Fast Beam Switching Based on Machine Learning for MmWave Massive MIMO Systems

Millimeter wave (mmWave) and massive multiple-input-multiple-output (MIMO) systems are two key technologies for 5G. Beamforming based on massive MIMO can produce high directional beams with array gain, and thus effectively compensate for the high path loss of mmWave. As the number of antennas increases, the beams become increasingly narrow, resulting in large overhead and high latency in the initial access and handover of the beams. For high-speed mobile scenarios, beam switching becomes more challenging since the traversal search among a large number of beams cannot be completed in a short period of time. To address this problem, this paper proposes a method based on machine learning to predict the optimal Base Station (BS) and the optimal beam pair at the successive instant for the User Equipment (UE) in motion.
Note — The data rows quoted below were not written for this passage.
Relaxed structures: Cd3Zn3S4Te2

One point defect at a time was put into Cd3Zn3S4Te2: Zn vacancy (site 1 of 3); Te-on-Zn antisite (site 1 of 3); Te vacancy (next to 1 Cd and 3 Zn). The perfect cell has 36 atoms. Its lattice was held, and the atoms relaxed.

Cd3Zn3S4Te2 (Cm), relaxed in HSE06:
{"group": "Cm", "cell": {"a": 15.397, "b": 4.157, "c": 9.957, "beta": 105.46}, "sites": [["Cd", "2a", 0.1132, 0, 0.2261], ["Cd", "2a", 0.3834, 0, 0.2818], ["Cd", "2a", 0.4525, 0, 0.9084], ["S", "2a", 0.0154, 0.5, 0.1689], ["S", "2a", 0.1871, 0, 0.4864], ["S", "2a", 0.2328, 0, 0.0909], ["S", "2a", 0.4016, 0.5, 0.4379], ["Te", "2a", 0.0742, 0.5, 0.7488], ["Te", "2a", 0.3369, 0.5, 0.8147], ["Zn", "2a", 0.0578, 0, 0.5839], ["Zn", "2a", 0.2204, 0.5, 0.9616], ["Zn", "2a", 0.2748, 0.5, 0.5405]]}

Cd3Zn3S4Te2 (Cm), relaxed in PBEsol:
{"group": "Cm", "cell": {"a": 15.212, "b": 4.105, "c": 9.848, "beta": 105.58}, "sites": [["Cd", "2a", 0.1137, 0, 0.2265], ["Cd", "2a", 0.3824, 0, 0.2815], ["Cd", "2a", 0.4538, 0, 0.9095], ["S", "2a", 0.0153, 0.5, 0.1705], ["S", "2a", 0.1878, 0, 0.4876], ["S", "2a", 0.2321, 0, 0.0892], ["S", "2a", 0.4014, 0.5, 0.4388], ["Te", "2a", 0.0742, 0.5, 0.7473], ["Te", "2a", 0.3367, 0.5, 0.8149], ["Zn", "2a", 0.0577, 0, 0.5821], ["Zn", "2a", 0.22, 0.5, 0.9613], ["Zn", "2a", 0.2749, 0.5, 0.5407]]}

A neutral Zn vacancy (site 1 of 3) in Cd3Zn3S4Te2 (Cm), 36-atom cell, relaxed in HSE06:
35
Lattice="7.6986 -6.236 0.0018 7.6986 6.236 0.0018 -2.656 0 9.5963" pbc="T T T"
S 11.082 -2.272 0.873
S 11.082 2.272 0.873
S 3.378 0 0.977
S 7.398 -4.206 1.549
S 7.398 4.206 1.549
S 7.625 0 1.707
Cd 8.913 -2.213 2.083
Cd 1.102 0 2.143
Cd 8.913 2.213 2.083
Cd 5.084 -4.102 2.697
Cd 5.262 0 2.729
Cd 5.084 4.102 2.697
S 12.688 0 4.182
S 5.099 -2.041 4.282
S 5.099 2.041 4.282
S 9.302 -2.169 4.618
S 1.55 0 4.649
S 9.302 2.169 4.618
Zn 10.483 0 5.071
Zn 2.827 -2.034 5.164
Zn 2.827 2.034 5.164
Zn 7.114 -2.16 5.62
Zn -0.704 0 5.602
Zn 7.114 2.16 5.62
Te 6.761 -4.213 7.276
Te 7.353 0 7.262
Te 6.761 4.213 7.276
Te 10.13 0 7.696
Te 3.065 -1.92 7.803
Te 3.065 1.92 7.803
Cd 4.302 -4.171 8.674
Cd 4.302 4.171 8.674
Cd 4.819 0 8.833
Zn 0.846 -1.985 9.316
Zn 0.846 1.985 9.316

A neutral Zn vacancy (site 1 of 3) in Cd3Zn3S4Te2 (Cm), 36-atom cell, relaxed in PBEsol:
35
Lattice="7.606 -6.1579 -0.0077 7.606 6.1579 -0.0077 -2.6358 0 9.4889" pbc="T T T"
S 10.947 -2.197 0.803
S 10.947 2.197 0.803
S 3.328 0 0.95
S 7.301 -4.145 1.525
S 7.301 4.145 1.525
S 7.527 0 1.702
Cd 8.814 -2.187 2.05
Cd 1.08 0 2.115
Cd 8.814 2.187 2.05
Cd 5.006 -4.052 2.654
Cd 5.183 0 2.69
Cd 5.006 4.052 2.654
S 12.532 0 4.125
S 5.017 -2.021 4.232
S 5.017 2.021 4.232
S 9.184 -2.134 4.567
S 1.53 0 4.598
S 9.184 2.134 4.567
Zn 10.358 0 5.032
Zn 2.779 -2.013 5.106
Zn 2.779 2.013 5.106
Zn 7.011 -2.118 5.547
Zn -0.694 0 5.516
Zn 7.011 2.118 5.547
Te 6.689 -4.161 7.175
Te 7.207 0 7.167
Te 6.689 4.161 7.175
Te 10.037 0 7.63
Te 3.015 -1.881 7.715
Te 3.015 1.881 7.715
Cd 4.251 -4.133 8.553
Cd 4.251 4.133 8.553
Cd 4.799 0 8.734
Zn 0.827 -1.969 9.213
Zn 0.827 1.969 9.213

A neutral Zn vacancy (site 1 of 3) in Cd3Zn3S4Te2 (Cm), 36-atom cell, relaxed in r2SCAN:
35
Lattice="7.6746 -6.2134 -0.0056 7.6746 6.2134 -0.0056 -2.6569 0 9.5616" pbc="T T T"
S 11.042 -2.255 0.834
S 11.042 2.255 0.834
S 3.362 0 0.946
S 7.363 -4.193 1.544
S 7.363 4.193 1.544
S 7.594 0 1.713
Cd 8.884 -2.21 2.065
Cd 1.102 0 2.132
Cd 8.884 2.21 2.065
Cd 5.048 -4.088 2.686
Cd 5.228 0 2.709
Cd 5.048 4.088 2.686
S 12.64 0 4.17
S 5.069 -2.033 4.273
S 5.069 2.033 4.273
S 9.271 -2.163 4.6
S 1.549 0 4.636
S 9.271 2.163 4.6
Zn 10.45 0 5.06
Zn 2.811 -2.028 5.15
Zn 2.811 2.028 5.15
Zn 7.085 -2.147 5.586
Zn -0.695 0 5.57
Zn 7.085 2.147 5.586
Te 6.746 -4.198 7.228
Te 7.291 0 7.212
Te 6.746 4.198 7.228
Te 10.108 0 7.671
Te 3.052 -1.912 7.776
Te 3.052 1.912 7.776
Cd 4.291 -4.174 8.629
Cd 4.291 4.174 8.629
Cd 4.828 0 8.799
Zn 0.84 -1.982 9.27
Zn 0.84 1.982 9.27

A neutral Te-on-Zn antisite (site 1 of 3) in Cd3Zn3S4Te2 (Cm), 36-atom cell, relaxed in HSE06:
36
Lattice="7.6986 -6.236 0.0018 7.6986 6.236 0.0018 -2.656 0 9.5963" pbc="T T T"
Te 11.515 0 0.433
S 3.348 0 0.854
S 11.085 -2.549 1.023
S 11.085 2.549 1.023
S 7.576 0 1.5
S 7.454 -4.19 1.636
S 7.454 4.19 1.636
Cd 8.823 -2.123 2.134
Cd 8.823 2.123 2.134
Cd 1.163 0 2.156
Cd 5.239 0 2.611
Cd 5.181 -4.174 2.804
Cd 5.181 4.174 2.804
S 4.988 -2.037 4.154
S 4.988 2.037 4.154
S 12.601 0 4.31
S 9.24 -2.106 4.639
S 9.24 2.106 4.639
S 1.542 0 4.66
Zn 2.789 -2.06 5.146
Zn 10.284 0 5.09
Zn 2.789 2.06 5.146
Zn 6.937 -2.037 5.534
Zn 6.937 2.037 5.534
Zn -0.703 0 5.626
Te 7.024 0 7.042
Te 6.801 -4.14 7.156
Te 6.801 4.14 7.156
Te 3.064 -2.05 7.765
Te 3.064 2.05 7.765
Te 10.602 0 7.903
Cd 4.754 0 8.537
Cd 4.538 -4.145 8.745
Cd 4.538 4.145 8.745
Zn 0.858 -1.906 9.103
Zn 0.858 1.906 9.103

A neutral Te-on-Zn antisite (site 1 of 3) in Cd3Zn3S4Te2 (Cm), 36-atom cell, relaxed in PBEsol:
36
Lattice="7.606 -6.1579 -0.0077 7.606 6.1579 -0.0077 -2.6358 0 9.4889" pbc="T T T"
Te 11.366 0 0.45
S 3.305 0 0.824
S 10.941 -2.555 1
S 10.941 2.555 1
S 7.483 0 1.474
S 7.353 -4.139 1.62
S 7.353 4.139 1.62
Cd 8.717 -2.096 2.101
Cd 1.154 0 2.125
Cd 8.717 2.096 2.101
Cd 5.169 0 2.565
Cd 5.104 -4.136 2.77
Cd 5.104 4.136 2.77
S 4.916 -2.008 4.106
S 4.916 2.008 4.106
S 12.435 0 4.274
S 9.118 -2.084 4.587
S 1.52 0 4.61
S 9.118 2.084 4.587
Zn 10.151 0 5.032
Zn 2.744 -2.035 5.077
Zn 2.744 2.035 5.077
Zn 6.847 -2.003 5.448
Zn 6.847 2.003 5.448
Zn -0.692 0 5.549
Te 6.708 -4.082 7.048
Te 6.983 0 6.973
Te 6.708 4.082 7.048
Te 3.024 -2.019 7.666
Te 3.024 2.019 7.666
Te 10.463 0 7.773
Cd 4.714 0 8.433
Cd 4.477 -4.105 8.645
Cd 4.477 4.105 8.645
Zn 0.833 -1.873 8.973
Zn 0.833 1.873 8.973

A neutral Te-on-Zn antisite (site 1 of 3) in Cd3Zn3S4Te2 (Cm), 36-atom cell, relaxed in r2SCAN:
36
Lattice="7.6746 -6.2134 -0.0056 7.6746 6.2134 -0.0056 -2.6569 0 9.5616" pbc="T T T"
Te 11.478 0 0.439
S 3.331 0 0.817
S 11.042 -2.572 1.005
S 11.042 2.572 1.005
S 7.543 0 1.495
S 7.419 -4.177 1.64
S 7.419 4.177 1.64
Cd 8.795 -2.115 2.116
Cd 1.168 0 2.142
Cd 8.795 2.115 2.116
Cd 5.203 0 2.587
Cd 5.147 -4.169 2.8
Cd 5.147 4.169 2.8
S 4.959 -2.027 4.141
S 4.959 2.027 4.141
S 12.548 0 4.316
S 9.211 -2.1 4.62
S 1.54 0 4.647
S 9.211 2.1 4.62
Zn 2.775 -2.053 5.124
Zn 10.244 0 5.075
Zn 2.775 2.053 5.124
Zn 6.914 -2.028 5.49
Zn 6.914 2.028 5.49
Zn -0.692 0 5.599
Te 7.001 0 6.995
Te 6.777 -4.121 7.104
Te 6.777 4.121 7.104
Te 3.049 -2.044 7.729
Te 3.049 2.044 7.729
Te 10.57 0 7.852
Cd 4.745 0 8.502
Cd 4.53 -4.131 8.715
Cd 4.53 4.131 8.715
Zn 0.847 -1.897 9.044
Zn 0.847 1.897 9.044

A neutral Te vacancy (next to 1 Cd and 3 Zn) in Cd3Zn3S4Te2 (Cm), 36-atom cell, relaxed in HSE06:
35
Lattice="7.6986 -6.236 0.0018 7.6986 6.236 0.0018 -2.656 0 9.5963" pbc="T T T"
S 11.051 -2.158 0.878
S 3.363 0 0.938
S 11.051 2.158 0.878
S 7.442 -4.192 1.597
S 7.529 0 1.631
S 7.442 4.192 1.597
Cd 8.833 -2.114 2.113
Cd 8.833 2.114 2.113
Cd 1.132 0 2.185
Cd 5.117 -4.184 2.693
Cd 5.25 0 2.688
Cd 5.117 4.184 2.693
S 5.028 -2.071 4.238
S 5.028 2.071 4.238
S 12.673 0 4.263
S 9.246 -2.132 4.675
S 1.562 0 4.702
S 9.246 2.132 4.675
Zn 10.458 0 5.227
Zn 2.775 -2.054 5.32
Zn 2.775 2.054 5.32
Zn 7.03 -2.432 5.378
Zn 7.03 2.432 5.378
Zn -0.672 0 5.682
Te 6.844 -4.154 7.307
Te 6.844 4.154 7.307
Te 10.374 0 7.831
Te 3.231 -1.857 7.894
Te 3.231 1.857 7.894
Cd 5.416 0 8.543
Cd 4.365 -4.218 8.678
Cd 4.365 4.218 8.678
Zn 7.962 0 9.024
Zn 0.988 -2.032 9.281
Zn 0.988 2.032 9.281

A neutral Te vacancy (next to 1 Cd and 3 Zn) in Cd3Zn3S4Te2 (Cm), 36-atom cell, relaxed in PBEsol:
35
Lattice="7.606 -6.1579 -0.0077 7.606 6.1579 -0.0077 -2.6358 0 9.4889" pbc="T T T"
S 10.918 -2.108 0.839
S 10.918 2.108 0.839
S 3.314 0 0.908
S 7.346 -4.137 1.575
S 7.421 0 1.558
S 7.346 4.137 1.575
Cd 8.721 -2.08 2.079
Cd 8.721 2.08 2.079
Cd 1.118 0 2.164
Cd 5.177 0 2.644
Cd 5.051 -4.131 2.667
Cd 5.051 4.131 2.667
S 4.943 -2.039 4.191
S 12.517 0 4.217
S 4.943 2.039 4.191
S 9.129 -2.097 4.614
S 9.129 2.097 4.614
S 1.539 0 4.655
Zn 10.319 0 5.145
Zn 6.932 -2.382 5.315
Zn 2.727 -2.036 5.256
Zn 2.727 2.036 5.256
Zn 6.932 2.382 5.315
Zn -0.666 0 5.61
Te 6.76 -4.101 7.219
Te 6.76 4.101 7.219
Te 10.224 0 7.723
Te 3.192 -1.817 7.802
Te 3.192 1.817 7.802
Cd 5.385 0 8.4
Cd 4.306 -4.172 8.572
Cd 4.306 4.172 8.572
Zn 7.877 0 8.947
Zn 0.972 -2.013 9.172
Zn 0.972 2.013 9.172

A neutral Te vacancy (next to 1 Cd and 3 Zn) in Cd3Zn3S4Te2 (Cm), 36-atom cell, relaxed in r2SCAN:
35
Lattice="7.6746 -6.2134 -0.0056 7.6746 6.2134 -0.0056 -2.6569 0 9.5616" pbc="T T T"
S 11.013 -2.143 0.848
S 11.013 2.143 0.848
S 3.346 0 0.909
S 7.409 -4.18 1.597
S 7.491 0 1.598
S 7.409 4.18 1.597
Cd 8.8 -2.103 2.092
Cd 8.8 2.103 2.092
Cd 1.134 0 2.182
Cd 5.086 -4.17 2.687
Cd 5.22 0 2.667
Cd 5.086 4.17 2.687
S 5.001 -2.058 4.233
S 5.001 2.058 4.233
S 12.625 0 4.256
S 9.214 -2.123 4.653
S 1.561 0 4.695
S 9.214 2.123 4.653
Zn 10.415 0 5.193
Zn 7.006 -2.417 5.344
Zn 2.763 -2.05 5.305
Zn 2.763 2.05 5.305
Zn 7.006 2.417 5.344
Zn -0.664 0 5.661
Te 6.823 -4.135 7.266
Te 6.823 4.135 7.266
Te 10.316 0 7.783
Te 3.218 -1.854 7.867
Te 3.218 1.854 7.867
Cd 5.422 0 8.477
Cd 4.35 -4.218 8.643
Cd 4.35 4.218 8.643
Zn 7.933 0 8.984
Zn 0.98 -2.028 9.236
Zn 0.98 2.028 9.236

More specifically, a Random Forest (RF) classification model is trained to learn the channel’s features in a multi-cell scenario, and complete the nonlinear modeling of the propagation environment. Furthermore, this model is used to predict the future optimal BS and the optimal beam pair for a moving UE based on the present UE’s location, BS beam index and RSRP value. The simulation results show that the prediction accuracy is greater than 90% in most situations, thus the latency and the consumption of signaling resources for beam switch is reduced significantly while the loss in spectral efficiency is little.